Why is this of interest to evangelicals?

Many evangelicals will not home-school their children. However, the proposals around settings’ are much broader than home-schoolers. In fact, they could lead to the requirement for all settings’ to take and maintain registers of all young people present, on the grounds that a home-educated child may be in attendance. 

Evangelical churches and organisations provide many different settings or activities for young people, who will also attend other events and ministries alongside adults. These can be formal or informal, large or small. So, we have a stake in any debate around proposals which have an impact on this aspect of church life.

Just over three years ago, the Government was consulting on registering and inspecting out-of-school settings via Ofsted. This could have meant the regulation of Sunday schools and church services, on vaguely-defined grounds such as undesirable teaching”. The Evangelical Alliance, alongside many other groups, MPs from all parties, and the majority of respondents to the consultation, objected to these proposals. They were disproportionate and unable to add significantly to the existing powers of statutory agencies (e.g. the police, local authorities). As a result, the Government eventually decided not to proceed with them.

What are our concerns with the consultation?
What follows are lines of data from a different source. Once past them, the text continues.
{"compound": "non-crystalline In–Ga–Zn oxide with [In]:[Ga]:[Zn] = 3:1:2", "system": "O atom (bonded to 3 In and 1 Zn; 3.32 Å from the defect) at interstitial H (charge -1; as a hydroxyl; nearest metals In at 2.7 Å, In at 2.8 Å, In at 2.8 Å, Ga at 2.9 Å and Zn at 3.3 Å)", "method": "r2SCAN", "remark": "such values missed their lab check; a learned potential made the glass; it may ionize in a larger cell; metals trap two of the electrons, and in HSE06 such forms are almost never as stable as charge +1", "C_Q (e²qQ/h) of ¹⁷O [MHz]": 1.93, "EFG asymmetry parameter η": 0.77}
{"compound": "gaseous Co(O2CH)2", "system": "name: bis(formato)cobalt", "method": "ωB97X-D3(BJ)", "Co–O distance (center to ligand) [angstrom]": 2.035, "smallest angle between two Co–O bonds at the same Co atom [deg]": 65, "largest O–Co–O bond angle [deg]": 136}
{"compound": "isolated system of one neutral helium atom and one neutral nickel atom", "system": "lowest-energy state found, with respect to the isolated atoms", "method": "scalar-relativistic ωB97M-V", "remark": "not checked against measurements", "potential energy of interaction with the atoms 0.05 Å apart [eV]": 11066.9, "potential energy of interaction with the atoms 0.07 Å apart [eV]": 6964.2, "potential energy of interaction with the atoms 0.1 Å apart [eV]": 4096.9, "potential energy of interaction with the atoms 0.125 Å apart [eV]": 2874.9, "potential energy of interaction with the atoms 0.15 Å apart [eV]": 2114.9, "potential energy of interaction with the atoms 0.2 Å apart [eV]": 1235.2}
{"compound": "α-Al2O3", "space_group": "R-3c", "system": "Sb-on-Al substitution", "method": "HSE06", "minimum Sb–O interatomic distance in charge state -2 [angstrom]": 2.08, "antimony displacement from the lattice site in the -2 charge state [angstrom]": 0.76, "minimum Sb–O interatomic distance in charge state -4 [angstrom]": 2.08, "antimony displacement from the lattice site in the -4 charge state [angstrom]": 0.97}
{"compound": "zincblende Al0.75Sc0.25N with 8.33% of the cations replaced by Zn and 8.33% of the anions by O", "system": "relaxed lattice parameters and positions (zero stress), one Al32Sc12Zn4N44O4 SQS, no configurational averaging", "method": "r2SCAN+rVV10", "remark": "the same calculation in HSE06 missed its lab check", "theoretical band-gap energy (counting any defect levels) [eV]": 3.06}
{"compound": "AlN(0001) with 3/4 ML NH2 and 1/4 ML NH3 on the top-layer Al atoms", "system": "tetrakis(tert-butoxo)hafnium adsorbed, A = 1.00 nm² per cell", "method": "transition-state theory on r2SCAN+rVV10", "remark": "not checked against measurements; crowded by its periodic images; the polar slab has an unscreened field", "Arrhenius parameter Ea of molecular desorption at 250 °C [eV]": 1.04, "log10 of the prefactor of molecular desorption in s⁻¹ at 250 °C": 19.4, "base-10 logarithm of the rate constant for desorption of the intact molecule in s⁻¹ at 150 °C": 6.9, "base-10 logarithm of the rate constant for desorption of the intact molecule in s⁻¹ at 250 °C": 9.3, "base-10 logarithm of the rate constant for desorption of the intact molecule in s⁻¹ at 350 °C": 10.9, "base-10 logarithm of the rate constant for desorption of the intact molecule in s⁻¹ at 450 °C": 12.1}
{"compound": "an isolated pair of neutral Ni and Os atoms", "system": "lowest electronic state found, spin-unrestricted", "method": "scalar-relativistic r2SCAN", "expectation value of S² at a separation of 0.8 Å": 2.10, "expectation value of S² at a separation of 0.9 Å": 2.16, "expectation value of S² at a separation of 1 Å": 2.20, "expectation value of S² at a separation of 1.1 Å": 2.20, "expectation value of S² at a separation of 1.2 Å": 2.17, "expectation value of S² at a separation of 1.3 Å": 2.11}
{"compound": "rearranged form of amorphous SiO2 with F", "system": "recoil ejection of F from the surface, F knocked outward at 0° to the surface normal, no atom higher, 1 F-Si bond to the substrate, 1.45 nm² supercell at 0 K", "method": "r2SCAN+rVV10 on r2SCAN geometries", "remark": "not checked against measurements; a learned potential made the glass", "vertical dissociation energy for removing a neutral fluorine atom at fixed geometry [eV]": 7.12}
{"compound": "InP (F-43m) with Si on 1.56% of the P sites (3.1×10²⁰ cm⁻³)", "system": "periodic array of neutral dopants, at the undoped r2SCAN+rVV10 lattice, no spin-orbit coupling", "method": "LAK on r2SCAN geometries", "remark": "the same calculation in HSE06 missed its lab check", "rigid-band blue shift of the absorption edge of the undoped host at the same hole density [eV]": 0.209, "optical effective mass of the undoped host at the same hole concentration in the rigid-band approximation [mₑ]": 0.537, "unscreened plasmon energy of the undoped host at matched hole density in the rigid-band approximation (RBA) [eV]": 0.887}
{"compound": "TiN (100), bare", "system": "reaction SiH3(NSi2H6) → SiH2(NSi2H6)* + H*, 1.16 nm² periodic slab, gas held at 10 Pa", "method": "transition-state theory on optB88-vdW//r2SCAN+rVV10", "remark": "r2SCAN+rVV10 missed its lab check on sticking probabilities; assumes that the H is carried off; with estimated vibrations", "log10 of the site-normalized net reaction rate in s⁻¹ at 150 °C, with competing channels neglected": 2.5, "log10 of the site-normalized net reaction rate in s⁻¹ at 250 °C, with competing channels neglected": 3.0, "log10 of the site-normalized net reaction rate in s⁻¹ at 350 °C, with competing channels neglected": 2.1, "log10 of the site-normalized net reaction rate in s⁻¹ at 450 °C, with competing channels neglected": 1.5}
{"compound": "an adlayer of NH2 on Si-terminated PtSi(011) (axes b < a < c)", "system": "1.58 nm² cell", "method": "RPBE//rev-vdW-DF2", "remark": "not checked against measurements; the surface itself rearranges; lies above a mixture of thinner and denser layers in rev-vdW-DF2", "adsorbate formation energy averaged over the layer, 7.0 nm⁻², with chemical potentials set by NH3(g) and H2(g) [eV]": -0.42, "adsorbate formation energy averaged over the layer, 7.6 nm⁻², with chemical potentials set by NH3(g) and H2(g) [eV]": -0.37}
{"compound": "GaAs", "space_group": "F-43m", "system": "Ga vacancy at the Ga core of the 90° Shockley partial, Burgers vector 1/6⟨112⟩, line along ⟨110⟩, glide plane (111), core structure: glide set, with the double-period reconstruction, one defect per 16.0 Å of line", "method": "r2SCAN", "remark": "not checked against measurements", "(+1/-1) transition level above the bulk valence band maximum for the defect in bulk material [eV]": 0.19, "(-1/-2) transition level above the bulk valence band maximum for the defect in bulk material [eV]": 0.30, "(-2/-3) transition level above the bulk valence band maximum for the defect in bulk material [eV]": 0.53}
{"compound": "thermal Ru ALD on the Ru(0001) surface with bis(cyclopentadienyl)ruthenium as precursor and O2 followed by CH3OH as co-reactants", "system": "doses: 10 Pa for 2 s then 100 Pa for 10 s then 100 Pa for 10 s, with 5 s purges", "method": "a mean-field microkinetic model on r2SCAN+rVV10//rev-vdW-DF2 (worse than guessing on published processes)", "remark": "this model missed its lab check; the model has no sink for the precursor's carbon, so any that stays limits growth; no growth of Ru, with solid RuO2 favoured; that may be false, as this functional puts deposition too far uphill", "net GPC (Ru, 100 °C) [atoms/nm²]": 0.00, "net GPC (Ru, 200 °C) [atoms/nm²]": 0.00}
{"compound": "GaMe3 adsorbed on Si0.5Ge0.5(100)-(2×1), with one Cl on each dimer atom", "system": "coverage 0.82 per nm², reacted: split into GaC2H6Cl (with Cl from the surface, on Cl) and CH3 (on Ge), 1 Ga-C bond opened", "method": "RPBE-D3//r2SCAN+rVV10", "remark": "not checked against measurements; one random arrangement of the alloy; other products may be lower", "reactive adsorption energy from the gas (negative if exothermic) [eV]": -0.96}
{"compound": "gas-phase reaction Sb(SiMe3)3 + NH3 → Sb(SiMe3)2(NH2) + SiHMe3", "method": "transition-state theory on ωB97M(2)//PBE0-D3(BJ)", "remark": "not checked against measurements; the barrier from the reactants' complex may be much higher", "log10 of the pseudo-first-order rate constant in s⁻¹ at 100 Pa of co-reactant and 200 °C": -24.5, "log10 of the pseudo-first-order rate constant in s⁻¹ at 100 Pa of co-reactant and 300 °C": -19.7, "log10 of the pseudo-first-order rate constant in s⁻¹ at 100 Pa of co-reactant and 400 °C": -16.4}
{"compound": "the reaction SiF2I* → SiF2* + I* on Ni-terminated δ-Ni2Si(100) (axes b < a < c)", "method": "harmonic transition-state theory on optB88-vdW//rev-vdW-DF2", "remark": "the same calculation in rev-vdW-DF2 missed its lab check on barriers; a bond is so stretched that an adsorbate may be little more than its pieces", "log₁₀ of the forward rate constant kf (s⁻¹) at 200 °C": 10.6, "log₁₀ of the forward rate constant kf (s⁻¹) at 300 °C": 10.9, "log₁₀ of the forward rate constant kf (s⁻¹) at 400 °C": 11.2}
{"compound": "the aqueous cleavage of the W-O bond of WO2(OH)-OWO2OH (a cluster model of WO3) by OH⁻", "system": "6 further explicit waters, etchant at 1 mol/L, hydrolysis", "method": "PBE0-D3(BJ)/SMD//B3LYP-D4", "remark": "this method missed its lab check; the metal has fewer neighbors than in many solids, so may react far more easily than its film; the metal may hold too few waters; ωB97M-V's barriers on metals are below measured ones; forms with a further bridge, which can be much lower, were left out", "activation free energy at 25 °C (largest rise from the reactants or any earlier minimum) [kJ mol⁻¹]": 13.5, "log10 of the reaction rate per bond in 1/s from the Eyring equation at 25 °C with 1 M etchant": 10.4}
{"compound": "Ca-Si co-doped h-BN-like AlN (8.33% Ca, 8.33% Si of cation sites), constrained to be planar", "system": "on a wurtzite-phase (0001) template at -2% epitaxial strain, single quasirandom Al40Ca4Si4N48 supercell", "method": "HSE06 on r2SCAN+rVV10 geometries", "remark": "not checked against measurements", "energy relative to the wurtzite film [meV per formula unit]": 626.4}
{"compound": "NH2/H-terminated GaN(10-10) (one NH2 per surface Ga, one H per surface N)", "system": "reaction N-GaMe2* + NH2 → N-GaMe(CH2)* + NH3 (hydrogen abstraction by a radical; following N-H* + GaMe3 → N-GaMe2* + CH4; the grafted Ga is bonded to one N and one NH2 of the surface), in-plane supercell area of 0.99 nm²", "method": "transition-state theory on r2SCAN+rVV10", "remark": "not checked against measurements", "decadic logarithm of the unimolecular rate constant (s⁻¹) for reaction of the adsorbed complex at 300 °C": 9.7, "decadic logarithm of the unimolecular rate constant (s⁻¹) for reaction of the adsorbed complex at 400 °C": 9.8}
{"compound": "NH3 on the fluorinated (0001) surface of wurtzite ZnO, bridging F density 5.6 nm⁻²", "system": "molecular adsorption, coverage 0.92 nm⁻²", "method": "r2SCAN+rVV10", "remark": "the slab has an unscreened polarization field; a bond of the surface opens", "length of the shortest adsorbate-to-surface N-Zn bond [angstrom]": 2.07, "minimum H-bond length, adsorbate N-H···F (H···acceptor distance) [angstrom]": 1.94, "largest-magnitude change in N-H bond length on adsorption (signed) [angstrom]": 0.014}
{"compound": "SiH3SiH2SiH2* → SiH2SiH2* + SiH3* step on the Si-terminated ZrSi2(021) slab (bulk axes ordered c < a < b)", "method": "RPBE//rev-vdW-DF2", "remark": "not checked against measurements", "surface reaction energy ΔE, each adsorbate in its own cell [eV]": -1.46}
{"compound": "a-Zn2SiO4", "system": "reaction Zn-O + H2O → Zn-OH + H-O of one molecule with one Zn-O bond, mean of representative bonds, n = 3", "method": "r2SCAN+rVV10", "remark": "this method missed its lab check on reaction energies; a learned potential made the glass; the search is unsure in glasses with a metal; many such bonds gave no path; at some sites the attacked bond doesn't fully break; at some sites it includes a lasting rearrangement of the glass", "reaction energy relative to the gas-phase molecule and the pristine glass (negative = exothermic) [eV]": 0.26}
{"compound": "aqueous cleavage of the Si-H bond of Si(OH)-H on an edge of a ten-atom cage cut from silicon and capped with H, as on a (100) face (a cluster model of silicon) by HF", "system": "3 additional explicit water molecules, 1 M etchant, associative pathway, not the lowest path found", "method": "ωB97M-V/C-PCM//B3LYP-D4", "remark": "this method missed its lab check", "activation free energy at 25 °C (largest rise from the reactants or any earlier minimum) [kJ mol⁻¹]": 85.4}
{"compound": "SiH4 adsorbed on fluorinated hexagonal La2O3(0001), with 15.0 F per nm²", "system": "molecular adsorption, coverage 0.83 nm⁻²", "method": "r2SCAN+rVV10", "remark": "not checked against measurements; one of several forms of this termination; the surface is metastable, as it has a lower form", "binding energy to the surface (negative if bound) [eV]": -0.31}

There is a danger that these new requirements on education settings could generate the same problems as previous proposed ones on out-of-school settings. Those 2015 proposals collapsed due to their broad focus, vague language and unintended outcomes. In this consultation, we believe that there are three questions about the contexts covered which the consultation document fails to answer: 

  • What is an educational setting? 
  • What are normal school hours?
  • Who is a proprietor of a setting?

At their broadest definition, these terms could cover all sorts of Christian activities, far beyond the scope of children who are home-educated. 

What is a setting?

Problems emerge when we ask what a setting’ actually is, to determine which groups will be obliged to hold information on young people. The Department for Education’s (DfE) last published definition of an out of school setting’ in February 2019 defined a setting as a place outside school /​college and registered childminders that provides tuition, training, instruction or activities’ without parental or carer’s supervision. This means that churches are educational settings, alongside museums, galleries, and many other contexts. Requiring all these to take and maintain registers for statutory inspection seems to go well beyond the consultation’s remit of children not in mainstream education. Indeed, even grandparents taking their home-schooled grandchildren to the park to study nature during normal school hours’, could come within scope as a proprietors’ of educational setting’ under the above definition. 

Should a museum have to register every child who visits? According to the Government’s own statistics, there were nearly 7.9 million under-16’s visiting England’s largest museums in 2017 – 2018. Similar proportions visited those in Scotland, Wales and Northern Ireland, along with many other smaller museums and attractions throughout the country.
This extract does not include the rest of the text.